Towards to Theory of the X-ray Diffraction Tomography of Crystals with Nano-Sized Defects

X-ray diffraction tomography is an innovative method that is widely used to obtain 2D-phase-contrast diffraction images and their subsequent 3D-reconstruction of structural defects in crystals. The most frequent objects of research are linear and helical dislocations in a crystal, for which plane wave diffraction images are the most informative, since they do not contain additional interference artifacts unrelated to the images of the defects themselves. In this work the results of modeling and analysis of 2D plane wave diffraction images of a nano-dimensional Coulomb-type defect in a Si(111) thin crystal are presented based on the construction of numerical solutions of the dynamic Takagi-Taupin equations.

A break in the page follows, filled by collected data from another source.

r2SCAN predicts that AuNdSb (P6_3/mmc) has a mean Bader charge on neodymium atoms of 1.63 e, a mean Bader charge on gold atoms of -0.95 e and a mean Bader charge on antimony atoms of -0.68 e.
r2SCAN predicts that BaF6HgLi (P312) has a mean Bader charge on lithium atoms of 0.92 e, a mean Bader charge on barium atoms of 1.77 e, a mean Bader charge on mercury atoms of 1.55 e and a mean Bader charge on fluorine atoms of -0.71 e.
r2SCAN predicts that GeIn7O8Rh (F-43m) has a mean Bader charge on indium atoms of 1.31 e, a mean Bader charge on rhodium atoms of -1.12 e, a mean Bader charge on germanium atoms of 2.42 e and a mean Bader charge on oxygen atoms of -1.31 e.
r2SCAN gives PdRhSr4 (C2/c) a mean Bader charge on strontium atoms of 1.07 e, a mean Bader charge on rhodium atoms of -2.05 e and a mean Bader charge on palladium atoms of -2.22 e.
r2SCAN gives Cu2RhY8 (C2/m) a mean Bader charge on yttrium atoms of 1.08 e, a mean Bader charge on rhodium atoms of -3.39 e and a mean Bader charge on copper atoms of -2.63 e.
r2SCAN predicts that Ba2YbAmO6 (C2/m) has a mean Bader charge on barium atoms of 1.58 e, a mean Bader charge on ytterbium atoms of 2.13 e, a mean Bader charge on americium atoms of 2.40 e and a mean Bader charge on oxygen atoms of -1.28 e.
r2SCAN+U gives KNiPO4·H2O (Pmn2_1) a mean Bader charge on potassium atoms of 0.88 e, a mean Bader charge on nickel atoms of 1.39 e, a mean Bader charge on hydrogen atoms of 0.63 e, a mean Bader charge on phosphorus atoms of 3.85 e and a mean Bader charge on oxygen atoms of -1.48 e.
r2SCAN gives AlWZr (R-3m) a mean Bader charge on zirconium atoms of 1.35 e, a mean Bader charge on tungsten atoms of -1.59 e and a mean Bader charge on aluminum atoms of 0.24 e.
r2SCAN gives Ca3Gd4O9 (R3) a mean Bader charge on calcium atoms of 1.57 e, a mean Bader charge on gadolinium atoms of 2.07 e and a mean Bader charge on oxygen atoms of -1.44 e.
r2SCAN+rVV10 predicts that IrNb2S6 (C2/m) has a mean Bader charge on iridium atoms of 0.42 e, a mean Bader charge on niobium atoms of 1.93 e and a mean Bader charge on sulfur atoms of -0.71 e.
r2SCAN+rVV10 gives Nb2CTeSe (P3m1) a mean Bader charge on niobium atoms of 1.56 e, a mean Bader charge on carbon atoms of -1.89 e, a mean Bader charge on tellurium atoms of -0.47 e and a mean Bader charge on selenium atoms of -0.77 e.
r2SCAN predicts that Pd8Ta (I4/mmm) has a mean Bader charge on tantalum atoms of 1.72 e and a mean Bader charge on palladium atoms of -0.22 e.
r2SCAN gives NRh2Ti6 (P2_1/c) a mean Bader charge on titanium atoms of 1.17 e, a mean Bader charge on rhodium atoms of -2.49 e and a mean Bader charge on nitrogen atoms of -1.94 e.
r2SCAN+rVV10 predicts that La6MnSb15 (Imm2) has a mean Bader charge on lanthanum atoms of 1.53 e, a mean Bader charge on manganese atoms of 0.56 e and a mean Bader charge on antimony atoms of -0.65 e.
r2SCAN+rVV10 gives Br5Cs2FTc (I4mm) a mean Bader charge on cesium atoms of 0.86 e, a mean Bader charge on technetium atoms of 1.62 e, a mean Bader charge on bromine atoms of -0.53 e and a mean Bader charge on fluorine atoms of -0.67 e.
r2SCAN gives Al8LaPd4 (I4/mmm) a mean Bader charge on lanthanum atoms of 1.35 e, a mean Bader charge on palladium atoms of -2.17 e and a mean Bader charge on aluminum atoms of 0.92 e.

Simulation summary

LiIn3As2Te2 (space group P-4m2) was studied in r2SCAN+rVV10, where its calculated density equals 5.21 g/cm³, its energy above the lowest-energy combination of other phases equals 7 meV atom⁻¹ and its E$_{coh}$ equals 3.13 eV/atom.
RhIn3 (space group P42/mnm) was studied in DFT (r2SCAN), where its calculated density equals 8.37 g/cm³, its energy above the lowest-energy combination of other phases equals -47 meV atom⁻¹, its E$_{coh}$ equals 3.55 eV/atom and its DOS at the Fermi level equals 0.19 per eV per atom.
Mg5Pt6In (space group P4/mmm) was studied in DFT (PBEsol), where its calculated density equals 12.42 g/cm³, its energy above the lowest-energy combination of other phases equals 26 meV atom⁻¹ and its DOS at the Fermi level equals 0.25 per eV per atom.
Sb$_{4}$As$_{2}$Se$_{3}$ (10$\bar{1}$) (space group C2/m) was studied in r2SCAN+rVV10, where its valence band maximum below the vacuum level equals 4.8 eV.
Computed values

At the PBEsol level, hexagonal Li-Au compound LiAu2 (P6/mmm) shows a density of states within about 0.2 eV of the Fermi level of 0.260 states/eV per atom and a mean Fermi velocity of 11.72 10⁵ m/s.
According to LDA, cubic Bi (Im-3m) has a density of states within about 0.2 eV of the Fermi level of 0.632 states/eV per atom and a mean Fermi velocity of 13.86 10⁵ m/s.
At the revTPSS level, CsCl-type IrAl (remark: doubtful) shows a density of states within about 0.2 eV of the Fermi level of 0.222 states/eV per atom.
At the PBEsol level, cubic Eu-Pb compound EuPb3 (Pm-3m) (remark: not the ground state; doubtful) shows a density of states within about 0.2 eV of the Fermi level of 0.532 states/eV per atom, a mean Fermi velocity of 3.265 10⁵ m/s and a spin polarisation near the Fermi level of 29.34 %.
According to WC, L12 LuAl3 (-1% biaxial strain in the (001) plane) has a density of states within about 0.2 eV of the Fermi level of 0.326 states/eV per atom.
At the PBE level, tetragonal WAs (tungsten arsenide) (I41md) shows a density of states within about 0.2 eV of the Fermi level of 0.674 states/eV per atom and a mean Fermi velocity of 3.839 10⁵ m/s.
At the LDA level, a free-standing 2D crystal of ReSeTe shows a density of states within about 0.2 eV of the Fermi level of 1.133 states/eV per atom.
According to r²SCAN+D3(BJ), Ag3Al5 (P4/mmm) (+3% biaxial strain in the (001) plane) has a density of states within about 0.2 eV of the Fermi level of 0.331 states/eV per atom.
At the vdW-DF2 level, tetragonal Pt6PbSb (platinum lead antimonide) (P4/mmm) shows a density of states within about 0.2 eV of the Fermi level of 0.546 states/eV per atom.
According to PBE, tetragonal SmB5P (P4mm) has a density of states within about 0.2 eV of the Fermi level of 1.082 states/eV per atom, a spin polarisation near the Fermi level of 76.46 % and a largest spin moment on one atom of 5.515 μB.
At the PBE level, orthorhombic ordered TiVSi1.5Ge0.5 (Pmm2) shows a density of states within about 0.2 eV of the Fermi level of 0.645 states/eV per atom.
According to LDA, rhombohedral ordered Ge0.125Si0.875 (R3) (-4.5% biaxial strain in the (0001) plane) has a density of states within about 0.2 eV of the Fermi level of 0.174 states/eV per atom.
At the PBEsol level, cubic CoH (cobalt hydride) (Fm-3m) shows a density of states within about 0.2 eV of the Fermi level of 0.602 states/eV per atom, a mean Fermi velocity of 3.666 10⁵ m/s, a spin polarisation near the Fermi level of -56.46 % and a largest spin moment on one atom of 1.193 μB. In the lab, CoH (Fm-3m) shows an ordered moment of 1.3 μB (powder, for Co).
At the PBE level, orthorhombic Mn-Co-Pd-Fe compound MnCoPd3Fe3 (Pmm2) shows a density of states within about 0.2 eV of the Fermi level of 0.900 states/eV per atom, a spin polarisation near the Fermi level of -66.54 % and a largest spin moment on one atom of 3.653 μB.
At the PBEsol level, hexagonal GaGe (gallium germanide) (P63/mmc) shows a density of states within about 0.2 eV of the Fermi level of 0.455 states/eV per atom and a mean Fermi velocity of 11.41 10⁵ m/s.
At the PBE level, monoclinic RuNi3N (ruthenium nickel nitride) (C2/m) shows a density of states within about 0.2 eV of the Fermi level of 0.794 states/eV per atom.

An adapted physical expression for the elastic displacement field of the point defect, which excludes singularity at the defect location in the crystal, is used. A criterion for evaluating the accuracy of numerical solutions of the Takagi-Taupin equations is proposed and used in calculations. It is shown that in the case of the Coulomb-type defect elastic displacement field, out of the two difference algorithms for solving the Takagi-Taupin equations used in their numerical solution, only the algorithm for solving the Takagi-Taupin equations where the displacement field function enters in exponential form is acceptable in terms of the required accuracy-duration of the calculations.